Well, the first I did when I recovered my vocals was screech. Then I spewed a litany of unrepeatable profanities as I saved and closed files at record speed. The stench of burning wires was unreal. My adorable little silver box of technology suddenly reminded me of Old-Sparky on Death Row in Stephen Kings film The Green Mile only it was my ass frying along with it. Once I had it unplugged, I yanked it off its stand and turned it upside down while open in an attempt to let the tea drain out of it. Quote – I did say in an attempt – nothing came out. Then it got a blast of the hair dryer, on the cool setting mind you, I didn’t want to fry it any worse that it already was. Then I cried and cursed some more. Finally, I sat in the chair horrified at the sight before me and thanked God and every Saint known to mankind that I had backed up my work the night before.

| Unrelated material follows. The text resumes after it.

ML estimates for real and hypothetical materials:

CaNi5Si2 [Immm] / ML-r2SCAN / interband part of Im ε(ω) at a photon energy of 1.5 eV: 27.1
hexagonal Hf(0001) grown on hexagonal ScAl3C3(0001) / ML-r2SCAN+rVV10 / shortest nearest-neighbor distance across the interface: 2.45 angstrom
ZrMn6Sn4 [R-3m] / ML-r2SCAN / spin polarization at the Fermi level: -10 %
Sr2Ni2Sn [Immm] / ML-r2SCAN / sound velocity v_T (shear mode): 2.11 km/s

Tired as I was, I took out Click-Free and plugged it in to let it do it’s job. It’s not that I have to copy or paste, or do anything with it other than plug it in and wait for it to backup – it’s just when you’re shattered after a long day at the computer it’s easy to say, “I’ll do it tomorrow.” Boy was I glad I hadn’t left till tomorrow what I could do that day, as that wonderful saying goes.

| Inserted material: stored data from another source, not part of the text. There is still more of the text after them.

ML estimates for real and hypothetical materials.

N vacancy in AlSi3N5 (space group P21/m) was studied in ML-DD-RSH-CAM (remark: further charges may be stable), where its (0/+) donor level above the valence band equals 3.79 eV.
the In(101)/ML MoS₂ junction was studied in ML-r2SCAN+rVV10, where its work of separation without relaxation equals 0.46 J m-2.
A neutral molybdenum vacancy in ScMo₆Ge₆ (space group Amm2) (molybdenum chemical potential at its upper limit) was studied in ML-r2SCAN, where its E_form equals 1.07 eV.
Within ML-r2SCAN, Mg2TiSnO6 (space group R3) is found to have an electron effective mass of 2.57 m0.
Within ML-r2SCAN, AlO (space group Cmcm) is found to have an orientation-averaged linear expansion coefficient α(300 K) of 5.6 10⁻⁶/K.
an amorphous SiO₂/HfO₂ gate stack with 75% Ta–25% Li oxide dipole layer was studied in ML-r2SCAN (remark: a learned potential made the glass; this method failed a lab check; the HfO2 is largely crystalline), where its ΔVT equals -0.488 V.
Within ML-r2SCAN, amorphous B₃₅Cu₁₁Mg₅₄ (remark: a learned potential made the glass) is found to have a density (d) of 2.65 g/cm^3.
Within ML-r2SCAN+rVV10, RuAl(110) on Hf-ended SrHfO3(101) (orthorhombic perovskite structure) (remark: this method failed a lab check) is found to have an interfacial cleavage energy of 1.62 J m-2.
Within ML-r2SCAN+rVV10 with HSE06 band edges, the Zn(0001)/ML SnS junction (remark: this method failed a lab check) is found to have an n-type Schottky barrier of 0.89 eV.
Within ML-r2SCAN with HSE06 band edges, a zirconium atom occupying a scandium lattice site in Rb₃ScAs₂ (space group Ibam) (remark: further charges may be stable) is found to have a (0/+) donor level above the valence band of 1.29 eV.
amorphous Ge₂₂Sb₄₄Se₁₉Te₁₅ was studied in ML-r2SCAN+rVV10 (remark: a learned potential made the glass), where its energy of formation ΔEf equals 0.03 eV/atom.
A hydrogen atom occupying an oxygen lattice site in V₂O₃(SeO₄)₂ (space group C2/c) was studied in ML-HSE06 (remark: further charges may be stable), where its (-/0) acceptor level above the valence band equals 3.22 eV.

Second thing I learned was NEVER EVER go anywhere near a laptop with liquid of any sort. You would think I would have known that after preaching for years to my daughter but…
Now don’t get me wrong here – it’s not like I was stupid enough to sit down to have a cuppa beside my laptop – oh no, far from it.
I suffer horrendously with sciatica; a burning sensation down my legs and it gets particularly bad when I am sitting, so I get up every hour or so and stretch my limbs. On this occasion, I decided to get a cuppa and read a chapter while pacing the floor slowly. It was either that or lie flat on my back on the floor, and whilst I often write that way, it’s quite difficult to drink tea in that position. Anyhow, with tea in hand I reached across the laptop to get my glasses. I staggered, caught my toe in the base of the chair, and splash…..
Now if ever I needed proof that I am addicted to my writing, that writing is my oxygen, by golly I got it when my laptop fired. The fear of loosing my work consumed me. I knew I had backed up but I had never actually tried to replace work from my backup to know if it was working properly.
The fingernails got the works – the dog got yelled at – sleep eluded me, tea was consumed in inhumane quantise, and my daughter was blessed she was away until my fingers were back on the keypad. Tension eased only as I searched my files and found that all was still safe in crazy land of technology my writing lives in.
So my dear people – learn from my mistake and make sure you are ten foot away from the computer when you have the cuppa in your hand, and Back-Up, Back-Up Back-Up your work daily.